Said worm was firmly ensconced in its burrow in the hard dry clay and I couldn’t pick it up to move it, so I advised the volunteer to weed on down the row and let the critter go on about its work. 

I’m not the daintiest woman in Berkeley, but I can remember feeling that way about worms. That was a very long time ago, longer than my co-weeder has been alive. I think I slugged Joey Williams when he presumed to chase me with a worm. I wasn’t really invincible in kindergarten—I quit playing Kill ‘Em, a sort of all-on-one neighborhood football, when somebody tore my favorite shirt in an illegal maneuver—but I had some years when I felt more akin to the poor worms.  

Some of us got our empathy with earthworms when our parents read Lowly Worm to us; some of us, like my lab partner, were still squeamish when we had to dissect earthworms in high school. 

I really hated the sound and feel of the scalpel when it cut the worm’s skin, though it was the formaldehyde that made me gag. Poor worm indeed. 

Gardeners learn to get along with worms even if we don’t find then cuddly. Like spiders and such predators, they’re on our side and we’d better appreciate their work. It’s reassuring to find them in the soil and the compost bin.  

In fact, as I mentioned last week, you can get specialized worm-composting bins for small spaces. When you run them right, they don’t stink even a little—I’ve seen one folk-art painted worm composter that doubled as its owners’ coffee table, and back when I was doing hard time at the Ecology Center there was a desktop composter – originally a card file—that was used as a demonstrator and squeal-inducer. 

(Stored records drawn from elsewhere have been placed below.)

Output of a DFT surrogate for materials that may not exist (not first-principles results):

NOF [P21] by ML-r²SCAN+rVV10 => ω_LO,max at Γ 1975 1/cm
Ca3SiS5 [I4/mcm] by ML-r²SCAN+rVV10 => ω_LO,max at Γ 608 1/cm
NaCrF4 [P2_1/c] by ML-r²SCAN+U => ω_LO,max at Γ 683 1/cm
CsZr2(AsO4)3 [R-3c] by ML-r2SCAN meta-GGA => ω_LO,max at Γ 1006 1/cm
TlY(CO3)2 [C2/c] by ML-r2SCAN meta-GGA => ω_LO,max at Γ 1595 1/cm
rubidium tetrathioarsenate [Pnma] by ML-r²SCAN+rVV10 => ω_LO,max at Γ 424 1/cm
tantalum oxytrifluoride [Aem2] by ML-r²SCAN+rVV10 => ω_LO,max at Γ 973 1/cm
CuV(MnO4)2 [P2_1/m] by ML-r2SCAN meta-GGA => ω_LO,max at Γ 871 1/cm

Approximate values from a learned model for materials that may not exist (not first-principles results):

| compound | symmetry | method | spectral position of the reflectivity minimum [nm] |
|---|---|---|---|
| Y3Mg6Sc3As4Rh2 | P-62m | ML-r²SCAN | 561 |
| YGaAl | P-62m | ML-r²SCAN | 531 |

Estimates from a network trained on simulations for possibly hypothetical materials (not calculations)

We ran ML-r2SCAN on AgGeInS4 (space group I-4) and found that its vibrational Helmholtz energy A_vib at 200 K is 11.0 meV per atom.

When BS3Tl3 (space group C2/c) is calculated with ML-r2SCAN, the vibrational Helmholtz energy A_vib at 200 K is -6.3 meV per atom.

Neural-network predictions.

IrPd2Sr2 (space group Immm) by ML-r²SCAN => cohesion energy 4.24 eV per atom
Fe3BaCsO6 (space group C2221) by ML-r²SCAN => cohesion energy 5.05 eV per atom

Predictions of a model fitted to DFT for materials that may not exist (not first-principles results).

Compound & Symmetry & Functional & Negative ratio of transverse to axial strain \\
\hline
ZrIr4Zn2Ge & P4/mmm & ML-r2SCAN meta-GGA & 0.350 \\
La2ScSnO & P4/mmm & ML-r2SCAN meta-GGA & 0.300 \\
AlSn2 & P63/mmc & ML-r2SCAN meta-GGA & 0.389 \\
CaHf2WO8 & Cmmm & ML-r2SCAN meta-GGA & 0.297 \\
La3Fe8Ag & R3m & ML-r2SCAN meta-GGA & 0.353 \\
K2Ca3InPt3 & I-42m & ML-r2SCAN meta-GGA & 0.322 \\
Nd7GdCuBi16Pd7 & P4/nmm & ML-r2SCAN meta-GGA & 0.329 \\
Ge2ON2 & Pnma & ML-r2SCAN meta-GGA & 0.207 \\
HfCuSi & Pnma & ML-r2SCAN meta-GGA & 0.257 \\
Pd3IrZn4 & Pmmm & ML-r2SCAN meta-GGA & 0.339 \\
Hf2PN & R-3m & ML-r2SCAN meta-GGA & 0.241 \\
Sc5IrCu4 & P4/mmm & ML-r2SCAN meta-GGA & 0.311 \\
Ga5AgSe4S4 & P21/m & ML-r2SCAN+rVV10 & 0.284 \\
LiAsCa2O4 & P4/nmm & ML-r2SCAN meta-GGA & 0.251 \\
OsBr2Cl6 & P21/c & ML-r2SCAN+rVV10 & 0.283 \\
FeCu6Pd3Pt8 & P6mm & ML-r2SCAN meta-GGA & 0.354 \\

c-BN (001)–Ti$_{3}$SiC$_{2}$ interface | ML-r2SCAN with HSE06 band edges (remark: this method failed a lab check) | Φ$_{Bn}$ 2.33 eV
La$_{8}$SnAs$_{4}$O$_{2}$ [C2/m], (131) facet | ML-r2SCAN+rVV10 | surface energy per unit area 0.80 J m⁻²
AlF$_{3}$ (01-12) with a NiS (11-20) overlayer | ML-r2SCAN+rVV10 with HSE06 band edges (remark: this method failed a lab check) | Φ$_{Bn}$ 3.63 eV
La$_{2}$TiO$_{5}$ (001) on Ca$_{2}$PI (0001) | ML-r2SCAN+rVV10 with HSE06 band edges | ΔE$_{v}$ (film relative to the substrate) -0.72 eV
Machine-learning estimates:

At the ML-r²SCAN level, VZr3CN3 (#221) shows a T_vis of a 10 nm film of 48.3 %.
At the ML-r²SCAN level, the (02-21) face of GaSiCN (#156) (from the bulk band edges) shows an E_vac − E_CBM of 2.60 eV.
According to ML-r²SCAN, Sc2Ru5SiH2 (#127) has an E_coh per atom of 5.44 eV/atom.
At the ML-r2SCAN+rVV10 level, Rb2Ge2MnS5 (Pnma) shows an average sound speed v_avg of 2.12 km s⁻¹.
At the ML-r²SCAN level, Ba2ZnBi (#11) shows an average interband contribution to Im(ε) in the 800–2500 nm range of 10.2.
According to ML-r²SCAN, LaGeB (Imma) has an elastic tensor component C66 of 59.0 GPa.
According to ML-r2SCAN+rVV10, InTeAsS6 (#5) has a ⟨ωph⟩ of 192 cm⁻¹.
At the ML-r2SCAN+U shifted to the HSE06 gap level, KNiF4 (#14) shows a reciprocal dispersive power of 12.8.
According to ML-r²SCAN, Zn5Bi (#155) has an average volume per atom of 18.4 Å^3/atom.
At the ML-DD-r2SCANH with spin-orbit coupling level, S3O4 (#152) shows a difference between the lowest direct and fundamental band gaps (E_dir − Eg) in DD-r2SCANH of 0.044 eV.
According to ML-r2SCAN+rVV10, AmCd6Br3N9Cl4 (#19) has a Pugh's ductility index (B/G) of 2.77.
According to ML-r2SCAN+rVV10, AuS2 (#12) (temp. 300 K) has a median vg (heat carriers) of 1.93 km s⁻¹.
According to ML-r2SCAN+U, K2Ti3Se2O10 (#14) (temp. 300 K) has a median lifetime of heat-carrying phonons of 2.05 ps.
At the ML-r2SCAN+rVV10 shifted to the HSE06 gap level, BaZn(CO3)2 (R3) shows a lowest photon energy with direct absorption coefficient α_dir ≥ 1 μm⁻¹ of 6.48 eV.
According to ML-r²SCAN, Ba4AgSn3 (Pmm2) has a ħω_p (max) of 2.34 eV.
At the ML-r²SCAN level, In2Ni5Ge5 (#14) shows a Ranganathan–Ostoja-Starzewski anisotropy index of 0.31.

Mg2Au4Ga (C2/m) was studied in ML-r2SCAN, where its interband ε_2 at 0.5 eV equals 76. Within ML-r2SCAN+U, Cr(TeO₃)F (P2₁/c) is found to have a highest Γ-point LO phonon wavenumber of 822 cm-1. Na₅NpSe₅ (C2/m) was studied in ML-r2SCAN shifted to the HSE06 gap, where its refractive index at a wavelength of 589 nm equals 2.4. Ti₂NbHf (Cmcm) was studied in ML-r2SCAN, where its θ_Debye equals 281 K. Li5AsO (Ama2) was studied in ML-r2SCAN, where its C11 equals 104 GPa. C₂₀H₂₆Se₁₆Zn₂(1 0 0) surface (P1̄) (from the bulk band edges) was studied in ML-HSE06, where its E_vac − E_CBM equals 3.4 eV. Within ML-r2SCAN shifted to the HSE06 gap + SOC, Rb₄EuI₆ (R3̄c) is found to have an ordinary index n_o at 589 nm (E ⊥ c) of 1.8. Within ML-r2SCAN+rVV10, P63/mcm Mn5Ge3(0001) on Fm-3m CaF2(111), fit 3 is found to have a potential step due to the interface dipole of 0.8 eV. Within ML-r2SCAN, Mn3H5O (P-3m1) is found to have a density of states at the Fermi level of 0.18 per eV per atom. Within ML-r2SCAN, MnW₂₃N₄₈ (C222) is found to have a lowest plasmon energy ħω_pl of 6 eV. Ca₂MgSn₉ (P4/mmm) was studied in ML-r2SCAN+rVV10, where its interband ε_2 at 3 eV equals 6.9. Ba₃Cu₂Sb (P4/mmm) was studied in ML-r2SCAN, where its C11 equals 52 GPa.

* SrSiN2(102) slab (space group I-42d), from the bulk band edges: ML-DFT (r2SCAN) ionization potential 3.99 eV
* ZnIn2Se2S2(001) slab (space group P-42m), from the bulk band edges: ML-r2SCAN+rVV10 ionization potential 5.95 eV
* TlFeI4(100) slab (space group Pnma), from the bulk band edges: ML-r2SCAN+rVV10 ionization potential 6.38 eV
* Bi2OTe2(001) slab (space group P4/nmm), from the bulk band edges: ML-r2SCAN+rVV10 ionization potential 5.13 eV
* Mg2BeTe3(110) slab (space group Cmc21), from the bulk band edges: ML-hybrid DFT (HSE06) ionization potential 6.12 eV
* PrAl3(GaO3)4(010) slab (space group C2/c), from the bulk band edges: ML-hybrid DFT (HSE06) (remark: 4f levels left out) ionization potential 8.15 eV
* Tl3ScSb2S6(001) slab (space group C2/m), from the bulk band edges: ML-r2SCAN+rVV10 ionization potential 3.92 eV
* Ba3Al(BO3)3 (space group R-3), (11-20) surface, from the bulk band edges: ML-DFT (r2SCAN) ionization potential 3.82 eV
* SrSc2In4O10(010) slab (space group P-1), from the bulk band edges: ML-hybrid DFT (HSE06) ionization potential 6.79 eV
* wolframite-type manganese tungstate(010) slab, from the bulk band edges: ML-r2SCAN+rVV10 ionization potential 5.86 eV
* tungsten(VI) oxide (WO3) (space group R-3c), (01-12) slab, from the bulk band edges: ML-hybrid DFT (HSE06) ionization potential 9.42 eV
* Ca2SrLu2O6(001) slab (space group I4/mmm), from the bulk band edges: ML-DFT (r2SCAN) ionization potential 4.55 eV
* CaAlF5 (space group P212121), (102) surface, from the bulk band edges: ML-DFT (r2SCAN) ionization potential 9.63 eV
* RaAlTlSiO5 (space group R3), (2-1-13) surface, from the bulk band edges: ML-DFT (r2SCAN) ionization potential 6.00 eV
* YHSe(0001) slab (space group P63/mmc), from the bulk band edges: ML-r2SCAN+rVV10 ionization potential 6.37 eV
* Ca3CuMo2OsO12 (space group P1), (1-11) surface, from the bulk band edges: ML-DFT (r2SCAN) ionization potential 5.39 eV
* AuSn8W7O32(010) slab (space group P1), from the bulk band edges: ML-r2SCAN+U ionization potential 5.64 eV
* BaNi2(AsO4)2(0001) slab (space group R-3), from the bulk band edges: ML-hybrid DFT (HSE06) ionization potential 5.95 eV
* Ca4AlNbO8(100) slab (space group P21/c), from the bulk band edges: ML-hybrid DFT (HSE06) ionization potential 5.76 eV
* C19H24Cl2N2O9(2-10) slab (space group P1), from the bulk band edges: ML-hybrid DFT (HSE06) ionization potential 6.51 eV
* Nb2Cr3AsO12(101) slab (space group P212121), from the bulk band edges: ML-r2SCAN+U ionization potential 6.54 eV
* SrMg3Te4(201) slab (space group Cmmm), from the bulk band edges: ML-hybrid DFT (HSE06) ionization potential 4.81 eV
* MgS2 (space group Pa-3), (100) surface, from the bulk band edges: ML-r2SCAN+rVV10 ionization potential 5.90 eV
* CsLiTeO4(010) slab (space group Amm2), from the bulk band edges: ML-hybrid DFT (HSE06) ionization potential 7.07 eV
* Ba5Cu2S6(100) slab (space group Pbam), from the bulk band edges: ML-hybrid DFT (HSE06) ionization potential 4.00 eV
* BaSn4(AsO4)6(10-14) slab (space group R-3), from the bulk band edges: ML-hybrid DFT (HSE06) ionization potential 9.08 eV
* Sr3LaP3(110) slab (space group P213), from the bulk band edges: ML-r2SCAN+rVV10 ionization potential 3.41 eV
* CoInTiSe3(10-2) slab (space group P21/m), from the bulk band edges: ML-DFT (r2SCAN) ionization potential 4.76 eV
* lead bromocarbonate (Pb2(CO3)Br2) (space group P4/mbm), (211) slab, from the bulk band edges: ML-hybrid DFT (HSE06) ionization potential 7.03 eV
* NaGaBr4 (space group R3c), (11-20) surface, from the bulk band edges: ML-hybrid DFT (HSE06) ionization potential 8.11 eV
* CsNaAl2Te2S2 (space group P-1), (03-2) surface, from the bulk band edges: ML-r2SCAN+rVV10 ionization potential 5.18 eV
* Ba6AsP3(21-31) slab (space group R3), from the bulk band edges: ML-hybrid DFT (HSE06) ionization potential 2.83 eV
Estimates, from a fitted model

# ML-estimated highest phonon frequency [cm⁻¹]; ML-estimated elastic modulus [GPa]; ML-estimated shear modulus [GPa]; ML-estimated room-temperature thermal conductivity [W/(m K)]
CaCeO3, 592 156 60 4.51
TiKS2, 377 87 33 2.00
Se2N2, 1110 20.5 8 3.32
K2SiCl6, 468 17.9 7.1 0.93
H2PdN2, 2952 59 23 9.4
KV2Ga3O10, 990 109 41 2.55
RbTe2, 166 22.0 9 0.65
LiBr0.5Cl0.5 (space group Fm-3m), 217 44.7 18 1.67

| Formula | Method | Remark | Electron barrier [eV] |
|---|---|---|---|
| P6/mmm LaGa2(0001) on F-43m InSb(110) | ML-r2SCAN+rVV10 with HSE06 band edges | this method failed a lab check | -0.23 |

Charles Darwin’s last book was about earthworms, which he studied and reported on with his typical exhaustive, careful attention. It would be fair to say he exalted the humble:  

 

The plough is one of the most ancient and most valuable of mans inventions; but long before he existed the land was in fact regularly ploughed, and still continues to be thus ploughed by earth-worms. It may be doubted whether there are many other animals which have played so important a part in the history of the world, as have these lowly organised creatures. 

 

“Lowly” here is the antonym of “highly,” not any status designation.  

Recently, a close relative of the Willamette earthworm (thought extinct) was discovered in the Palouse Valley. I’m thrilled. I now have hope of meeting this creature, which can reach three feet in length and smells of lilies. 

There’s one in Australia, the Gippsland earthworm, that reached ten feet, and I’m sure would make a nice quiet pet. Maybe someday I’ll go back to Pennsylvania and chase Joey Williams with one.